If any of these conditions applies, the destination index of the '{dataframe} analytics job' is deleted and the job starts again from the beginning – regardless of the phase where the job was in.

Documents with values of multi-element arrays in analyzed fields are skipped ¶

If the value of an analyzed field (field that is subect of the data frame analytics) in a document is an array with more than one element, the document that contains this field is skipped during the analysis.

Outlier detection field types ¶

Outlier detection requires numeric or boolean data to analyze. The algorithms don’t support missing values, therefore fields that have data types other than numeric or boolean are ignored. Documents where included fields contain missing values, null values, or an array are also ignored. Therefore a destination index may contain documents that don’t have an outlier score. These documents are still reindexed from the source index to the destination index, but they are not included in the outlier detection analysis and therefore no outlier score is computed.

Regression field types ¶

Regression supports fields that are numeric, boolean, text, keyword and ip. It is also tolerant of missing values. Fields that are supported are included in the analysis, other fields are ignored. Documents where included fields contain an array are also ignored. Documents in the destination index that don’t contain a results field are not included in the regression analysis.

Classification field types ¶

Classification supports fields that have numeric, boolean, text, keyword, or ip data types. It is also tolerant of missing values. Fields that are supported are included in the analysis, other fields are ignored. Documents where included fields contain an array are also ignored. Documents in the destination index that don’t contain a results field are not included in the classification analysis.

Imbalanced class sizes affect classification performance ¶

If your training data is very imbalanced, classification analysis may not provide good predictions. Try to avoid highly imbalanced situations. We recommend having at least 50 examples of each class and a ratio of no more than 10 to 1 for the majority to minority class labels in the training data. If your training data set is very imbalanced, consider downsampling the majority class, upsampling the minority class, or gathering more data.

Deeply nested objects affect inference performance ¶

If the data that you run inference against contains documents that have a series of combinations of dot delimited and nested fields (for example: {"a.b": "c", "a": {"b": "c"},...}), the performance of the operation might be slightly slower. Consider using as simple mapping as possible for the best performance profile.

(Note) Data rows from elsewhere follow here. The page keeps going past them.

Simulation summary

Task: estimate the r²SCAN result for Ba3Al(BO3)3 (R-3) (at 300 K).
Answer: phonon frequency at which cumulative κ_lat reaches 50% of the total 54 cm^-1 and phonon frequency at which cumulative κ_lat reaches 90% of the total 150 cm^-1

Task: estimate the r²SCAN+rVV10 result for TiBa2S4 (Pnma).
Answer: single-axis rms displacement u_rms (Ba, 0 K) 0.044 angstrom, single-axis rms displacement u_rms (Ti, 0 K) 0.043 angstrom and single-axis rms displacement u_rms (S, 0 K) 0.062 angstrom

Task: estimate the r²SCAN result for terbium aluminum borate (TbAl3(BO3)4) (R32).
Answer: largest squared electromechanical coupling factor for thickness-shear vibration 11.5 %, maximum e31,f 1.58 C/m2 and highest figure of merit for piezoelectric energy harvesting 28.4 GPa

Q: What does r²SCAN give for K5ThF9 (Cmc21)?
A: The highest polar LO phonon frequency is 465 cm^-1.

Task: estimate the r²SCAN and HSE06 result for CoLi2GeS4 (Pc) (remark: signs depend on the cell's orientation).
Answer: piezoelectric polarisation per unit strain, e11 -0.18 C/m2, piezoelectric polarisation per unit strain, e12 0.11 C/m2, piezoelectric polarisation per unit strain, e13 0.12 C/m2, piezoelectric polarisation per unit strain, e15 -0.05 C/m2, piezoelectric polarisation per unit strain, e24 0.06 C/m2 and piezoelectric polarisation per unit strain, e26 0.08 C/m2

Q: What does r²SCAN give for normal spinel magnesium aluminate?
A: The specific heat at constant volume at 298 K is 0.805 J/(g K).

Q: What does r²SCAN give for Zr5ZnSb3 (P63/mcm)?
A: The mean linear CTE at 300 K is 9.2 ppm/°C, the linear thermal expansivity α averaged over the range 300–1000 K is 9.6 ppm/°C, the full-QHA average linear expansion coefficient α at 300 K is 9.6 ppm/°C, the electronic contribution to the CTE is 0.1 ppm/°C, the mean Gruneisen coefficient γ(300 K) is 1.74 and the thermal pressure coefficient at 300 K is 3.3 MPa/K.

Q: What does r²SCAN give for CuAu-ordered In0.5Ga0.5P (300 K)?
A: The phononic part of the thermal conductivity is 59 W m-1 K-1, the κ_lat without phonon-isotope scattering is 61 W m-1 K-1, the κ_lat (grain size 100 nm) is 15 W m-1 K-1, the lattice heat diffusivity is 37 mm²/s, the isochoric heat capacity per unit volume is 1.61 MJ/(m³ K) and the Cv-weighted anharmonic phonon linewidth as % of frequency is 0.30.

Task: estimate the r²SCAN result for ZnSrOTe (P63mc).
Answer: avg. on-site spring constant k of Sr 89 N/m, avg. on-site spring constant k of Zn 126 N/m, avg. on-site spring constant k of O 132 N/m and avg. on-site spring constant k of Te 102 N/m

Task: estimate the r²SCAN result for potassium neodymium tungstate (KNdW2O8) (C2/m) (300 K).
Answer: median phonon mean free path for heat conduction 29 nm, median phonon group velocity (heat-carrying modes) 2.4 km s⁻¹ and median relaxation time of heat-carrying phonons 9.6 ps

Task: estimate the r²SCAN result for SnTiCa2Si2O10 (P-1).
Answer: specific heat at constant volume at 298 K 0.602 J/(g K)

Q: What does PBEsol+SOC give for Pd6Sn2As (P-62m)?
A: The Tc (μ* = 0.10) is 0.00 K and the Tc (μ* = 0.16) is 0.00 K.

Task: estimate the r²SCAN result for CrAl3Mg2S8 (R-3m) (300 K).
Answer: percentage ratio of third-order to harmonic forces under classical thermal sampling 16, percentage contribution of four-phonon processes to the scattering of heat-carrying phonons 4 and wave-like tunneling share of κL in percent 3

Task: estimate the r²SCAN+SOC result for Ba2ScTaS6 (P21/c) (remark: The undoped crystal's own electrons and holes change the coefficient by 10 μV/K or more up to 10¹⁹ per cm³ at 900 K, and the second set's often at heavier doping and lower temperature too. Those values, of which some even have their sign reversed, hang on the gap, and on giving electrons and holes the same relaxation time. r2SCAN usually makes a gap too narrow. HSE06 gives these bands a gap of 1.47 eV).
Answer: intrinsic thermopower along the most conductive direction at 600 K -613 μV K⁻¹, intrinsic thermopower along the most conductive direction at 900 K -448 μV K⁻¹, undoped Seebeck coefficient along the second-best conducting direction at 600 K -630 μV K⁻¹, undoped Seebeck coefficient along the second-best conducting direction at 900 K -449 μV K⁻¹, S (undoped, third-best conducting axis, 600 K) -580 μV K⁻¹ and S (undoped, third-best conducting axis, 900 K) -428 μV K⁻¹

Task: estimate the r²SCAN+SOC result for electron transport in TiScSbO6 (P-31c).
Answer: Seebeck coefficient at 900 K and a carrier concentration of 1e+18 cm⁻³ -818 μV K⁻¹, Seebeck coefficient at 900 K and a carrier concentration of 1e+19 cm⁻³ -620 μV K⁻¹, Seebeck coefficient at 900 K and a carrier concentration of 1e+20 cm⁻³ -422 μV K⁻¹ and Seebeck coefficient at 900 K and a carrier concentration of 1e+21 cm⁻³ -226 μV K⁻¹

Task: estimate the r²SCAN result for Mg2CdZnS4 (I-42m).
Answer: 298 K rms displacement ⟨u_c²⟩^(1/2) of magnesium atoms 0.111 angstrom, u_rms of Mg perpendicular to c at 298 K 0.110 angstrom, 298 K rms displacement ⟨u_c²⟩^(1/2) of cadmium atoms 0.124 angstrom, u_rms of Cd perpendicular to c at 298 K 0.117 angstrom, 298 K rms displacement ⟨u_c²⟩^(1/2) of zinc atoms 0.110 angstrom and u_rms of Zn perpendicular to c at 298 K 0.111 angstrom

Fe3S2Se4 (Pm, no. 6); r²SCAN shifted to the HSE06 gap; long-wavelength refractive index: 3.89; optical permittivity ε_opt: 15.2; refractive index at a wavelength of 589 nm: 5.23; double refraction at long wavelengths: 0.493; 589 nm birefringence: 1.254; E_onset (direct absorption, α = 1/μm): 1.84 eV
potassium tetrafluoroargentate (I4/mcm, no. 140); r²SCAN shifted to the HSE06 gap; long-wavelength refractive index: 1.61; optical permittivity ε_opt: 2.60; refractive index at a wavelength of 589 nm: 1.65; double refraction at long wavelengths: 0.128; 589 nm birefringence: 0.143; Abbe no.: 25
FrI2Li (P4/nmm, no. 129); r²SCAN shifted to the HSE06 gap + SOC; long-wavelength refractive index: 1.84; optical permittivity ε_opt: 3.40; refractive index at a wavelength of 589 nm: 1.89; double refraction at long wavelengths: 0.016; 589 nm birefringence: 0.019; Abbe no.: 25
Co2Gd5O12 (P1, no. 1); r²SCAN+U shifted to the HSE06 gap; long-wavelength refractive index: 2.45; optical permittivity ε_opt: 6.00; refractive index at a wavelength of 589 nm: 2.79; double refraction at long wavelengths: 0.214; 589 nm birefringence: 0.964; E_onset (direct absorption, α = 1/μm): 1.78 eV
calcium zirconium trioxide (R3c, no. 161); r²SCAN shifted to the HSE06 gap; long-wavelength refractive index: 1.96; optical permittivity ε_opt: 3.84; refractive index at a wavelength of 589 nm: 2.00; double refraction at long wavelengths: 0.040; 589 nm birefringence: 0.043; Abbe no.: 40 [experiment: CaZrO3 (orthorhombic perovskite, Pnma): refractive index = 2.05 (at 589 nm, least principal value)]
Cl8Ge2KY (P-1, no. 2); r²SCAN+rVV10 shifted to the HSE06 gap; long-wavelength refractive index: 1.85; optical permittivity ε_opt: 3.44; refractive index at a wavelength of 589 nm: 1.91; double refraction at long wavelengths: 0.095; 589 nm birefringence: 0.117; Abbe no.: 23
Cr2Ti4O11 (P-1); r²SCAN+U shifted to the HSE06 gap; long-wavelength refractive index: 2.36; optical permittivity ε_opt: 5.59; refractive index at a wavelength of 589 nm: 2.48; double refraction at long wavelengths: 0.139; 589 nm birefringence: 0.152; Abbe no.: 15
monolithium phosphate (Pna2_1, no. 33); r²SCAN shifted to the HSE06 gap; long-wavelength refractive index: 1.50; optical permittivity ε_opt: 2.25; refractive index at a wavelength of 589 nm: 1.51; double refraction at long wavelengths: 0.032; 589 nm birefringence: 0.033; Abbe no.: 89
Ba2Bi2Se5 (P-3m1, no. 164); r²SCAN shifted to the HSE06 gap + SOC; long-wavelength refractive index: 3.38; optical permittivity ε_opt: 11.4; refractive index at a wavelength of 589 nm: 3.75; double refraction at long wavelengths: 0.461; 589 nm birefringence: 0.213; E_onset (direct absorption, α = 1/μm): 0.57 eV
orthorhombic H6NO4P; r²SCAN+rVV10 shifted to the HSE06 gap; long-wavelength refractive index: 1.46; optical permittivity ε_opt: 2.15; refractive index at a wavelength of 589 nm: 1.47; double refraction at long wavelengths: 0.027; 589 nm birefringence: 0.028; Abbe no.: 86 [experiment: H6NO4P (I-42d): size of the birefringence = 0.0454 (single crystal, at 589 nm, negative uniaxial); H6NO4P (tetragonal, I-42d): refractive index = 1.52 (298 K)]
Li3Ca3Bi2Sb (P-62m); r²SCAN shifted to the HSE06 gap + SOC; long-wavelength refractive index: 3.16; optical permittivity ε_opt: 10.0; refractive index at a wavelength of 589 nm: 4.31; double refraction at long wavelengths: 0.014; 589 nm birefringence: 0.958; E_onset (direct absorption, α = 1/μm): 1.14 eV
CrFe2O5 (Cmcm, no. 63); r²SCAN+U shifted to the HSE06 gap; long-wavelength refractive index: 2.34; optical permittivity ε_opt: 5.48; refractive index at a wavelength of 589 nm: 2.67; double refraction at long wavelengths: 0.073; 589 nm birefringence: 0.442; E_onset (direct absorption, α = 1/μm): 2.18 eV
C8H21NO3Se (P-1, no. 2); r²SCAN+rVV10 shifted to the HSE06 gap; long-wavelength refractive index: 1.62; optical permittivity ε_opt: 2.63; refractive index at a wavelength of 589 nm: 1.64; double refraction at long wavelengths: 0.069; 589 nm birefringence: 0.073; Abbe no.: 56
O6PaPb2V (P2_1/c, no. 14); r²SCAN shifted to the HSE06 gap; long-wavelength refractive index: 2.34; optical permittivity ε_opt: 5.49; refractive index at a wavelength of 589 nm: 2.44; double refraction at long wavelengths: 0.077; 589 nm birefringence: 0.092; E_onset (direct absorption, α = 1/μm): 2.67 eV
C16H13NO2 (P-1, no. 2); r²SCAN+rVV10 shifted to the HSE06 gap; long-wavelength refractive index: 1.79; optical permittivity ε_opt: 3.21; refractive index at a wavelength of 589 nm: 1.84; double refraction at long wavelengths: 0.300; 589 nm birefringence: 0.335; Abbe no.: 23
stillwellite-type BO5PrSi (P3_1, no. 144); r²SCAN shifted to the HSE06 gap; long-wavelength refractive index: 1.75; optical permittivity ε_opt: 3.08; refractive index at a wavelength of 589 nm: 1.77; double refraction at long wavelengths: 0.022; 589 nm birefringence: 0.024; Abbe no.: 67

Analytics runtime performance may significantly slow down with feature importance computation ¶

For complex models (such as those with many deep trees), the calculation of feature importance takes significantly more time. If a reduction in runtime is important to you, try strategies such as disabling feature importance, reducing the amount of training data (for example by decreasing the training percentage), setting hyperparameter values, or only selecting fields that are relevant for analysis.